Cost sanctions and the unreasonableness to engage in ADR
Central to the whole judgement was the thorny and predictably difficult subject of “reasonableness of a refusal to mediate” and which party has the burden of proving if such a decision was reasonable or unreasonable. The question of reasonableness impacts directly on costs recoverable at the conclusion of a trial. The current rules provide that a successful party may be deprived of some or all of his costs on the grounds that he refused to agree to ADR – this is an exception to the general rule that costs should follow the event.

The Court of Appeal decided that the burden is on the unsuccessful party (the party who proposed mediation) to show why there should be a general departure from the rule. The unsuccessful party needs to satisfy the court that the successful party (the party who refused the offer to mediate) acted unreasonably in refusing to engage in ADR. The Court of Appeal provided guidance as to some of the factors that should be considered by the court in deciding whether a refusal to agree to mediation is unreasonable, whilst emphasising that in many cases no single factor will be decisive, and that these factors should not be regarded as an exhaustive check-list:

a. the nature of the dispute
b. the merits of the case
c. the extent to which other settlement methods have been attempted
d. whether the costs of the ADR would be disproportionately high
e. whether any delay in setting up and attending an ADR would have been prejudicial
f. whether the ADR had a reasonable prospect of success.

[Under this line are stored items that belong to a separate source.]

Relaxed structures: Cd2Hg8Se3STe6

In Cd2Hg8Se3STe6, every Hg atom was replaced by Mg, Zn or Pb. Each began in the structure of Cd2Hg8Se3STe6, and the atoms and the lattice relaxed within its symmetry.

Cd2Mg8Se3STe6 (Pm), relaxed in PBEsol (VASP):
{"group": "Pm", "cell": {"a": 7.619, "b": 4.401, "c": 18.149, "beta": 98.01}, "sites": [["Cd", "1a", 0.2012, 0, 0.6088], ["Cd", "1b", 0.7028, 0.5, 0.6059], ["Mg", "1a", 0.0018, 0, 0.0058], ["Mg", "1a", 0.3825, 0, 0.1793], ["Mg", "1a", 0.6084, 0, 0.8194], ["Mg", "1a", 0.7971, 0, 0.3894], ["Mg", "1b", 0.105, 0.5, 0.8211], ["Mg", "1b", 0.2975, 0.5, 0.3931], ["Mg", "1b", 0.5006, 0.5, 0.0016], ["Mg", "1b", 0.9034, 0.5, 0.1778], ["S", "1a", 0.0471, 0, 0.1423], ["Se", "1a", 0.656, 0, 0.9625], ["Se", "1b", 0.1528, 0.5, 0.9643], ["Se", "1b", 0.5486, 0.5, 0.1438], ["Te", "1a", 0.2542, 0, 0.7642], ["Te", "1a", 0.4428, 0, 0.3345], ["Te", "1a", 0.8492, 0, 0.5447], ["Te", "1b", 0.3477, 0.5, 0.5477], ["Te", "1b", 0.7543, 0.5, 0.7614], ["Te", "1b", 0.9467, 0.5, 0.3326]]}

Cd2Zn8Se3STe6 (Pm), relaxed in PBEsol (VASP):
{"group": "Pm", "cell": {"a": 7.278, "b": 4.206, "c": 17.465, "beta": 97.95}, "sites": [["Cd", "1a", 0.2016, 0, 0.6106], ["Cd", "1b", 0.7052, 0.5, 0.6081], ["S", "1a", 0.0474, 0, 0.1426], ["Se", "1a", 0.656, 0, 0.9637], ["Se", "1b", 0.1531, 0.5, 0.9652], ["Se", "1b", 0.5477, 0.5, 0.144], ["Te", "1a", 0.2564, 0, 0.7706], ["Te", "1a", 0.442, 0, 0.333], ["Te", "1a", 0.8461, 0, 0.5345], ["Te", "1b", 0.3454, 0.5, 0.5381], ["Te", "1b", 0.7566, 0.5, 0.7683], ["Te", "1b", 0.9468, 0.5, 0.3315], ["Zn", "1a", 0.0023, 0, 0.0076], ["Zn", "1a", 0.3822, 0, 0.1808], ["Zn", "1a", 0.6092, 0, 0.8229], ["Zn", "1a", 0.7946, 0, 0.3834], ["Zn", "1b", 0.1065, 0.5, 0.8243], ["Zn", "1b", 0.2965, 0.5, 0.3878], ["Zn", "1b", 0.5007, 0.5, 0.0033], ["Zn", "1b", 0.9036, 0.5, 0.1799]]}

Cd2Pb8Se3STe6 (Pm), unstable to distortion according to a learned potential, relaxed in PBEsol (VASP) (doubtful: the cells may differ in a second way, such as a distortion that only some of them made, so their differences needn't come from the stated change):
{"group": "Pm", "cell": {"a": 7.44, "b": 4.309, "c": 20.461, "beta": 97.19}, "sites": [["Cd", "1a", 0.1001, 0, 0.6041], ["Cd", "1b", 0.6006, 0.5, 0.6043], ["Pb", "1a", 0.0354, 0, 0.4166], ["Pb", "1a", 0.8467, 0, 0.8273], ["Pb", "1a", 0.9116, 0, 0.0182], ["Pb", "1a", 0.9729, 0, 0.2064], ["Pb", "1b", 0.3469, 0.5, 0.8273], ["Pb", "1b", 0.4101, 0.5, 0.0175], ["Pb", "1b", 0.4551, 0.5, 0.2032], ["Pb", "1b", 0.5369, 0.5, 0.4175], ["S", "1a", 0.2702, 0, 0.1326], ["Se", "1a", 0.2197, 0, 0.9405], ["Se", "1b", 0.7159, 0.5, 0.9404], ["Se", "1b", 0.7748, 0.5, 0.1296], ["Te", "1a", 0.1506, 0, 0.7409], ["Te", "1a", 0.3401, 0, 0.3273], ["Te", "1a", 0.4121, 0, 0.5393], ["Te", "1b", 0.6509, 0.5, 0.7411], ["Te", "1b", 0.8376, 0.5, 0.3269], ["Te", "1b", 0.9117, 0.5, 0.5391]]}

Ga 4.443 10.518 11.455
O 6.216 3.68 11.6
O 2.773 7.215 11.569
O 11.233 9.2 11.567
Ga 10.663 3.291 11.689
O 5.934 1.164 11.889
Ga 4.561 2.491 11.927
Ga 0.991 4.949 11.928
O 7.884 7.936 11.862
O 11.169 12.033 11.896
Ga 9.38 9.219 12.064
O 1.07 9.43 12.069
O 8.919 2.845 12.224
Ga 4.521 7.169 12.198
Ga 12.454 8.023 12.277
O 3.075 1.264 12.418
O 5.047 8.93 12.369

A periodic cell (1 F, 72 Ga and 107 O atoms, charge +1), relaxed in HSE06:
180
Lattice="12.7443 0 0 0 12.7443 0 0 0 12.7443" pbc="T T T"
O 3.427 11.115 0.21
Ga 7.907 12.065 0.233
O 4.271 3.778 0.504
O 0.905 12.337 0.515
O 8.924 10.502 0.641
Ga 1.679 10.663 0.627
O 10.803 3.906 0.682
O 9.832 7.726 0.671
O 6.23 11.308 0.702
Ga 8.076 7.074 0.757
O 0.793 2.463 0.891
O 1.616 5.212 0.894
O 7.798 5.306 0.925
O 5.207 6.311 0.89
Ga 11.792 12.349 0.857
Ga 8.734 3.669 1.057
Ga 5.977 4.521 1.09
Ga 5.999 9.518 1.103
Ga 2.011 1.152 1.209
O 12.698 7.479 1.313
O 6.919 2.945 1.392
O 8.315 0.515 1.559
Ga 11.917 2.76 1.587
Ga 4.528 11.814 1.601
O 11.136 1.053 1.744
Ga 2.854 4.043 1.67
O 11.533 10.68 1.653
O 7.102 8.279 1.831
Ga 10.987 7.318 2.009
O 3.093 7.672 2.032
Ga 1.517 6.664 2.147
O 5.237 0.588 2.29
O 1.508 9.894 2.286
Ga 6.889 1.421 2.381
O 4.703 10.131 2.408
Ga 9.711 10.395 2.35
O 2.849 2.443 2.467
O 2.758 12.683 2.582
O 9.303 3.096 2.689
Ga 4.571 6.509 2.677
Ga 9.554 1.143 3.025
O 5.619 4.94 2.965
O 3.01 5.35 3.038
Ga 3.158 9.266 2.95
O 10.719 8.838 3.117
Ga 12.556 10.101 3.15
O 12.072 3.695 3.204
O 10.447 6.111 3.159
Ga 4.053 1.467 3.424
Ga 10.336 4.361 3.536
O 8.142 10.09 3.539
O 9.994 11.902 3.578
O 0.101 11.824 3.73
Ga 7.04 8.584 3.788
O 7.826 1.092 3.94
O 0.896 6.594 3.922
O 5.344 7.755 3.857
O 5.577 2.241 4.248
Ga 1.715 12.685 4.214
O 8.3 7.315 4.311
O 10.685 1.649 4.439
Ga 5.622 4.041 4.545
Ga 11.604 0.114 4.639
Ga 0.022 2.846 4.664
Ga 9.957 8.077 4.696
O 3.086 9.142 4.726
Ga 2.23 5.462 4.82
O 12.728 9.348 4.883
Ga 8.953 11.132 4.931
O 0.477 1.13 5.002
O 3.093 1.266 5.004
O 1.683 3.686 5.049
O 9.379 4.522 5.136
Ga 6.748 0.956 5.408
Ga 0.08 7.329 5.416
O 2.529 11.586 5.425
Ga 8.138 5.871 5.516
Ga 4.562 8.206 5.568
O 9.955 9.716 5.576
O 3.334 6.721 5.652
O 6.365 9.344 5.732
O 4.193 4.237 5.77
O 6.615 4.959 5.765
O 5.356 12.396 5.787
O 11.035 7.082 5.853
Ga 1.923 9.918 6.046
O 7.856 12.078 6.016
O 11.936 3.673 6.094
Ga 3.004 2.849 6.157
O 10.98 12.01 6.215
Ga 3.652 0.026 6.426
Ga 11.641 10.191 6.368
Ga 10.162 3.611 6.54
O 1.054 5.862 6.486
Ga 6.422 11.038 6.538
O 5.609 7.21 6.837
O 1.006 8.254 6.805
O 6.922 2.027 6.896
O 8.474 7.092 6.885
Ga 5.075 5.422 7.047
O 0.541 10.789 7.145
Ga 0.492 4.301 7.244
O 3.362 9.13 7.2
O 3.985 1.693 7.31
O 9.768 2.006 7.252
Ga 2.511 7.148 7.303
Ga 7.089 8.274 7.329
Ga 10.709 0.419 7.634
O 2.039 3.379 7.716
Ga 10.176 6.845 7.701
O 9.699 4.914 7.799
O 11.229 9.022 7.809
O 8.152 9.922 7.905
O 2.834 11.965 8.004
Ga 8.135 1.482 8.215
Ga 5.447 2.3 8.218
O 3.575 5.909 8.187
O 5.625 10.768 8.188
O 12.428 0.752 8.286
O 5.64 4.165 8.391
Ga 0.024 8.068 8.399
Ga 3.829 10.429 8.447
Ga 0.945 12.069 8.399
O 11.863 6.486 8.567
O 9.258 0.113 8.769
O 12.348 3.828 8.784
Ga 9.796 9.686 8.939
O 6.377 0.918 9.063
O 1.768 7.449 9.178
O 6.638 8.3 9.214
O 9.552 7.742 9.283
Ga 8.908 4.413 9.374
Ga 2.576 3.105 9.464
Ga 7.062 10.114 9.49
O 10.946 11.186 9.456
Ga 12.483 2.152 9.646
O 8.113 2.779 9.575
F 0.396 9.401 9.694
O 7.595 5.605 9.827
O 1.502 1.721 10.046
O 4.215 2.571 10.032
Ga 11.877 5.259 9.986
Ga 3.136 6.131 9.962
Ga 5.982 4.754 10.123
Ga 7.948 7.369 10.108
O 3.49 9.652 10.099
O 0.984 11.809 10.296
Ga 5.628 0.042 10.435
O 2.232 4.623 10.54
O 8.738 10.046 10.495
O 3.884 12.205 10.513
Ga 9.993 12.733 10.535
O 10.951 1.727 10.576
O 10.206 4.782 10.591
Ga 2.078 8.643 10.631
O 4.898 6.124 10.672
Ga 12.116 10.816 10.839
O 6.136 11.034 10.795
Ga 2.31 0.308 10.984
Ga 7.493 2.128 11.322
O 12.502 3.792 11.254
O 12.739 6.445 11.337
O 8.351 0.223 11.411
O 6.224 3.645 11.537
Ga 4.447 10.515 11.459
O 2.807 7.21 11.559
O 11.251 9.206 11.596
Ga 10.658 3.286 11.675
O 5.941 1.152 11.882
Ga 4.586 2.49 11.912
O 7.914 7.914 11.857
O 11.172 12.039 11.898
Ga 0.999 4.925 11.953
Ga 9.392 9.217 12.072
O 1.103 9.392 12.09
O 8.905 2.84 12.191
Ga 4.551 7.167 12.185
Ga 12.469 8.019 12.29
O 3.07 1.277 12.408
O 5.057 8.929 12.372

A periodic cell (1 F, 72 Ga and 107 O atoms, charge -1), relaxed in r2SCAN:
180
Lattice="12.7443 0 0 0 12.7443 0 0 0 12.7443" pbc="T T T"
O 3.512 11.202 0.243
Ga 7.991 12.047 0.287
O 4.188 3.888 0.408
O 6.3 11.267 0.613
O 10.886 3.942 0.694
O 9.756 7.679 0.747
O 8.991 10.479 0.68
Ga 1.74 10.945 0.746
O 1.589 5.172 0.783
O 5.359 6.349 0.824
O 0.946 12.618 0.758
Ga 7.998 7.029 0.864
Ga 5.977 4.446 0.963
O 7.838 5.251 0.959
Ga 6.019 9.479 1.013
Ga 11.84 12.477 1.014
Ga 8.796 3.653 1.097
O 12.7 7.442 1.143
Ga 2.233 1.179 1.347
O 6.97 2.875 1.369
O 1.115 2.677 1.489
O 8.456 0.49 1.601
Ga 4.641 11.759 1.649
Ga 12.064 2.945 1.683
Ga 2.736 3.91 1.673
O 11.581 10.782 1.729
O 11.251 1.24 1.835
O 3.081 7.611 1.922
O 7.125 8.336 1.872
Ga 1.48 6.617 2.017
Ga 11.064 7.357 1.954
O 1.556 9.921 2.267
O 5.494 0.389 2.439
O 3.41 2.341 2.356
O 4.761 10.032 2.376
Ga 9.765 10.444 2.406
Ga 7.029 1.421 2.457
Ga 4.541 6.423 2.571
O 2.923 12.587 2.651
O 9.35 3.167 2.766
O 5.587 4.865 2.851
Ga 3.176 9.187 2.88
O 2.941 5.29 2.981
Ga 9.712 1.213 3.091
O 10.761 8.873 3.088
O 10.44 6.252 3.214
Ga 12.633 10.14 3.164
O 12.059 3.834 3.332
Ga 4.29 1.282 3.548
Ga 10.331 4.492 3.601
O 8.214 10.151 3.563
O 10.115 11.955 3.655
O 5.289 7.633 3.77
Ga 6.943 8.692 3.799
O 0.233 11.861 3.778
O 0.868 6.615 3.851
O 8.042 1.132 3.993
O 5.788 2.239 4.208
O 8.23 7.395 4.339
Ga 1.846 12.687 4.356
O 10.877 1.687 4.52
Ga 5.609 4.033 4.461
Ga 9.947 8.069 4.606
Ga 12.667 2.775 4.746
O 2.982 9.041 4.659
Ga 11.715 0.071 4.757
Ga 2.16 5.423 4.76
O 12.73 9.356 4.869
O 3.157 1.227 4.994
O 1.644 3.624 4.976
Ga 9.008 11.184 4.985
O 0.554 1.099 5.206
O 9.357 4.61 5.2
Ga 6.869 0.941 5.392
Ga 0.045 7.307 5.379
Ga 4.516 8.19 5.439
O 6.086 9.434 5.38
Ga 8.068 5.95 5.52
O 2.652 11.517 5.517
O 5.408 12.503 5.481
O 9.933 9.678 5.617
O 4.207 4.116 5.719
O 6.531 5.051 5.678
O 3.355 6.616 5.652
O 10.984 7.125 5.86
Ga 1.837 9.886 5.989
Ga 2.969 2.759 6.09
O 7.852 12.07 6.051
O 11.902 3.664 6.204
O 10.876 12.018 6.259
O 1.011 5.84 6.41
Ga 6.305 11.005 6.414
Ga 11.545 10.163 6.453
Ga 10.116 3.655 6.605
Ga 3.852 12.582 6.631
O 5.525 7.264 6.822
O 0.937 8.237 6.772
O 7.022 2.054 6.862
Ga 4.977 5.42 6.963
O 8.395 7.091 6.972
O 0.425 10.85 7.045
O 3.238 9.065 7.208
O 3.995 1.639 7.335
O 9.708 2.039 7.306
Ga 0.497 4.316 7.286
Ga 2.51 7.161 7.294
Ga 6.952 8.171 7.478
O 2.088 3.433 7.625
Ga 10.679 0.487 7.657
Ga 10.142 6.928 7.701
O 7.379 9.977 7.715
O 4.942 11.279 7.675
O 9.707 4.924 7.904
Ga 5.526 2.325 8.038
O 11.198 8.996 7.971
O 2.587 12.013 8.112
O 3.552 5.868 8.184
O 12.379 0.844 8.26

In providing this guidance the court modified the observations set down by Lightman J in Hurst –v- Leeming, but importantly did not overturn that judgement. Although the question of whether a mediation had a reasonable prospect of success would often be relevant to the reasonableness of the refusal, it was not necessarily determinative of the fundamental question which is whether the successful party acted reasonably in refusing to engage in ADR. The Court was of the view that this test was not an unduly onerous burden on the unsuccessful party as they were not being required to prove that the mediation would in fact have succeeded.

The Court did not accept that, as suggested by Lightman J, it is appropriate for the court to confine itself to a consideration of whether viewed objectively, a mediation would have a reasonable prospect of success. This approach appeared to leave out the parties willingness to compromise and the reasonableness of their attitudes.

In the course of the judgement the Court of Appeal also decided in more detail:

- All members of the legal profession who conduct litigation should now routinely consider with their clients whether their disputes are suitable for ADR
- Mediation is an effective process and that most cases are suitable for mediation
- Public bodies should not be treated any differently to other litigants. Irrespective of whether or not one of the parties is a public body to which the Government’s ADR pledge applies, the parties will still be subject to the same test, namely that if a case is suitable for ADR, then it is likely that the party refusing to engage in the process will be acting unreasonably
- The court accepted and acknowledged the integrity and confidentiality of the process and confirmed that parties are entitled in an ADR to adopt whatever position they wish, and if as a result the dispute is not settled, that is not a matter for the court.

The implications of this judgement are likely to be far reaching and this article only touches on the surface of a number of very important issues addressed in this landmark judgement. The European Commission is currently drafting an ADR Code and Directive (ADR Group is a member of the working party) and this judgement will be of interest to those countries and organisations engaging in business in the UK.

Two final points in summary:
1. The Courts in the UK do not have jurisdiction to compel parties (unwilling or not) to engage in mediation.
2. The Courts do have jurisdiction to impose an adverse costs order where a party unreasonably declines to mediate.